Morgan Silver Dollar: The Morgan Dollar was created by George T. Morgan, a British artist and engraver hired on at the United States Mint in the 1870s. The Morgan Silver Dollar was available from 1878 to 1904, and again in 1921, and marked the return of US silver dollar coinage after a five-year hiatus following the end of free silver coining at the United States Mint.

Walking Liberty Half Dollar: Designed by Adolph A. Weinman in 1916, the Walking Liberty design depicts America’s drive forward toward a brighter future. Liberty is depicted walking toward the sun on the horizon with the American flag on her shoulders. The reverse includes the image of a bald eagle on a rock ledge where an alpine sapling is sprouting.
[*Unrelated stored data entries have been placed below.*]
Computed values

magnesium niobium oxide (Mg3Nb2O8) [C2/m], under uniaxial strain of -1% in the [100] direction / PBEsol / median energy of the optical transitions: 8.095 eV / energy relative to the unstrained cell: 0.573 meV/atom / uniaxial stress, positive in tension: -1.429 GPa
platinum thallium fluoride (PtTl2F6) [P-3m1], under uniaxial strain of -1.5% in the [1-100] direction / r2SCAN / median energy of the optical transitions: 7.174 eV / energy relative to the unstrained cell: 0.502 meV/atom / uniaxial stress, positive in tension: -0.482 GPa
magnesium mercury zinc sulfide (Mg2HgZnS4) [Cm], (010)-plane biaxial strain: +3% / r2SCAN / median energy of the optical transitions: 6.405 eV / energy relative to the unstrained cell: 13.32 meV/atom / mean in-plane stress, positive in tension: 3.195 GPa
stannite Cu2ZnGeS4, +4.5% [001]/[100] shear strain / r2SCAN / median energy of the optical transitions: 5.086 eV / energy relative to the unstrained cell: 5.988 meV/atom / shear stress: 2.318 GPa
TiGeO4 [I-4m2] / HSE06 / median energy of the optical transitions: 8.743 eV
AuBSe2 [I-42d] / AM05 / median energy of the optical transitions: 3.576 eV
lanthanum indium bismuth selenide (LaIn2BiSe4) [P2/m] / r2SCAN / median energy of the optical transitions: 3.009 eV
TeSe3O8 [Pm] / HSE06+BSE / median energy of the optical transitions: 6.374 eV
Y2ZnSnO6 [C2/m], at 7.5 GPa / TASK / median energy of the optical transitions: 10.64 eV
barium indium oxide (Ba3In2O6) [I4/mmm], -2.4% biaxial (001) strain at constant perpendicular cell length / PBEsol / median energy of the optical transitions: 7.680 eV / energy relative to the unstrained cell: 17.53 meV/atom / mean in-plane stress, positive in tension: -6.926 GPa
Sb2STe2 [P2/m], under uniaxial strain of -1% in the [010] direction / rev-vdW-DF2 / median energy of the optical transitions: 1.522 eV / energy relative to the unstrained cell: 0.537 meV/atom / uniaxial stress, positive in tension: -0.569 GPa
Au2CdGeS4 [Pmn2_1], using the Ag2CdGeS4 cell parameters / PBEsol / median energy of the optical transitions: 4.298 eV
lead aluminum tantalum oxide (Pb2AlTaO6) [P4/mmm], using the Pb2FeTaO6 cell parameters / rMS-RPBEl / median energy of the optical transitions: 5.848 eV
cadmium scandium tin oxide (CdSc2SnO6) [R3] / r2SCAN / median energy of the optical transitions: 8.306 eV
LiSbS2 [Pnma], under 3 GPa pressure / PBEsol / median energy of the optical transitions: 3.906 eV
silver aluminum gallium sulfide (Ag3AlGa2S6) [P31m], P31m-type order, 33% pairs of dissimilar atoms / PBEsol / median energy of the optical transitions: 4.455 eV / energy relative to the P31m order with 67% unlike pairs: -0.298 meV/atom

Incuse Indian Gold Eagle: The Gold Eagle coinage was among the first gold coins issued by the United States Mint. From 1908 through 1924, the Incuse Indian was issued by the US Mint on the Quarter Eagle and Half Eagle coinage. The design came from Bela Lyon Pratt with a left-profile portrait of a Native American in full headdress with the American bald eagle clutching a Roman fasces on the reverse. The Incuse Indian was unique for its inset design which set the design into the coin’s surface leaving few design points above the coin’s surface.

1 Troy oz and fractional silver rounds with historic US coin designs come from a variety of private mints. Among the most common issuers of these designs are Sunshine Minting, SilverTowne, Golden State Mint, and Great American Mint.

 

What is the difference between silver rounds and silver coins?

Silver rounds are privately minted whereas a coin is produced by a government-backed mint. Coins carry legal tender value and sometimes have the purity standards labeled on the coin. A Silver round finds its value in several areas including mintage, content and finish.